Jonathan Hearn glances at defense attorney Richard Terry during cross-examination Friday during the Sabrina Limon murder trial.

Defense counsel for Sabrina Limon wrapped up cross-examination of confessed killer Jonathan Hearn on Monday after trying to establish Hearn controlled Limon and told her what to say to investigators after he killed her husband in 2014.

Attorney Richard Terry pressed Hearn repeatedly regarding what the attorney alleges was his manipulation of Limon. Hearn, however, remained poised, never changing the tone of his voice or his assertion that both he and Limon, his former lover, plotted the murder of her husband. 

Whenever Terry asked Hearn about "your plan," Hearn immediately responded, "our plan." While acknowledging he was the person who traveled to a Tehachapi railway yard and gunned down Robert Limon, Hearn said Sabrina Limon was involved in the planning of her husband's death every step of the way. 

And he denied forcing her to say or do anything either before or after the killing. 

"You told her what to tell (investigators), did you not, sir?" Terry asked.

"No, sir, I offered suggestions," Hearn said.

The trial of Sabrina Limon, charged with crimes including murder and attempted murder, entered its third week following testimony from numerous detectives and friends of the Limons, as well as tens of hours of wiretapped conversations between Hearn and Sabrina Limon that were played for the jury.

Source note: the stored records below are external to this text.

Machine-learning estimates, not calculations

Formula; Case; Functional; Remark; (2+/+) CTL above the VBM [eV]
cubic In2O3; complex formed by fluorine at an interstitial site and iron at an interstitial site (F_i–Fe_i); ML-HSE06; shallow levels aren't counted; 0.96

Estimates for ideal, clean interfaces

rock-salt NaI(100) covered by bcc Ta(110) was studied in ML-predicted r2SCAN+rVV10 (remark: this method failed a lab check: work of separation), where its ideal work of separation (W_sep) equals 0.51 J m-2.
γ′-Cu3Al(100) covered by tetragonal Ni2B(101) was studied in ML-predicted r2SCAN+rVV10, where its ideal work of separation (W_sep) equals 3.66 J m-2.
Within ML-predicted r2SCAN+rVV10, orthorhombic GeSe(100) covered by orthorhombic Nb2B3(111) (remark: this method failed a lab check: work of separation) is found to have an ideal work of separation (W_sep) of 1.45 J m-2.
P63/mmc Mg(10-11) on P3121 GeO2(10-10) was studied in ML-predicted r2SCAN+rVV10 (remark: this method failed a lab check: work of separation), where its ideal work of separation (W_sep) equals 3.18 J m-2.
Within ML-predicted r2SCAN+rVV10, tetragonal BaTiO3(210) covered by cubic FeCo(110) (remark: this method failed a lab check: work of separation) is found to have an ideal work of separation (W_sep) of 1.77 J m-2.
Pmmn RuB2(001) on P21/m MoTe2(001) was studied in ML-predicted r2SCAN+rVV10, where its ideal work of separation (W_sep) equals 1.55 J m-2.
Within ML-predicted r2SCAN+rVV10, tetragonal Nb4O5(100) covered by tetragonal ZrH2(112) is found to have an ideal work of separation (W_sep) of 4.05 J m-2.
Within ML-predicted r2SCAN+rVV10, rhombohedral RbLuS2(10-11) covered by hexagonal Hf(10-10) (remark: this method failed a lab check: work of separation) is found to have an ideal work of separation (W_sep) of 1.14 J m-2.
Within ML-predicted r2SCAN+rVV10, cubic SnF3(110) covered by cubic MgPd(110) (remark: this method failed a lab check: work of separation) is found to have an ideal work of separation (W_sep) of 1.82 J m-2.
Within ML-predicted r2SCAN+rVV10, P63/mmc Er(10-10) on Im-3m Ta(110) is found to have an ideal work of separation (W_sep) of 3.28 J m-2.
β-Ta2N(10-10) covered by tetragonal TiGa3(112) was studied in ML-predicted r2SCAN+rVV10, where its ideal work of separation (W_sep) equals 3.68 J m-2.
Within ML-predicted r2SCAN+rVV10, R-3 Mo3Te4(10-11) on Pbcn Mo2C(111) is found to have an ideal work of separation (W_sep) of 2.32 J m-2.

Terry is trying to convince jurors that Hearn planned the killing without assistance from his client. He has said the only evidence against Sabrina Limon is the word of Hearn, who agreed to testify against his client in exchange for a prison term of 25 years and four months. 

Prosecutor Eric Smith has argued Hearn and Sabrina Limon hatched a plot to kill her husband after carrying on a years-long affair. They decided to kill Robert Limon so they could be together and eventually move in with each other, he has said. 

Hearn, as has been his habit throughout his testimony, rarely responded Monday with a simple "yes" or "no." Instead, he often went on at length and in great detail as to what he was thinking or doing at a given time.

The longwinded answers appeared to exasperate Terry. He sighed heavily, puffing out his cheeks and sometimes looking up at the ceiling. 

Terry asked him to be succinct.

"Mr. Hearn, I know you want to go back to your script," he said at one point. "It's a 'yes' or 'no' answer."

Later during his testimony, Hearn was asked whether he wrote a letter displayed for the jury before or after he killed Robert Limon. Hearn argued with Terry's characterization of the letter, and twice gave responses not answering the question.

Finally, Terry raised his voice in asking the question a third time. Hearn said he wrote the letter, specifically a sympathy card, after Robert Limon's killing in order to fool a jury into thinking they weren't involved in his death. 

"All part of your master plan..." Terry began, but Hearn quickly interjected, "Our master plan."

Hearn told the jury Sabrina Limon eventually persuaded him her husband needed to die. He said he had reservations, but overcame his reluctance and carried out the killing.

"Something overcame those better judgments," he said. "Someone."

While unable to hone in on one particular moment where Sabrina Limon overcame his resistance, Hearn said it was a combination of the feelings she expressed for him and cards she sent to him throughout their relationship expressing how she loved and needed him. 

Hearn testified every time he tried to back away from the relationship, she would say something that would get him involved more deeply than before. He said it eventually got to the point where he was willing to do anything for her.

"I would say it was a very systematic, slippery slope with her," he said.

Terry questioned Hearn about his lack of emotion as he described shooting Robert Limon. The attorney characterized the shooting as a "cold, calculated killing."

Hearn agreed with that assessment. 

"I think it's pretty obvious I'm an emotionally guarded person, and I certainly don't sensationalize things," he said.

During the time he worked in emergency services, Hearn said he saw a number of horrific things, from decapitations to microwaved infants. While he was hesitant to describe himself as jaded, he said those prior experiences enabled him to speak in a detached manner about Robert Limon's killing. 

Despite the fact he's testifying against her, Hearn said he still has feelings for Sabrina Limon. It's no longer a romantic love, he testified, but he still loves her.

Asked whether he felt a sense of betrayal in accepting the plea agreement and testifying, Hearn said he long ago relinquished those emotions.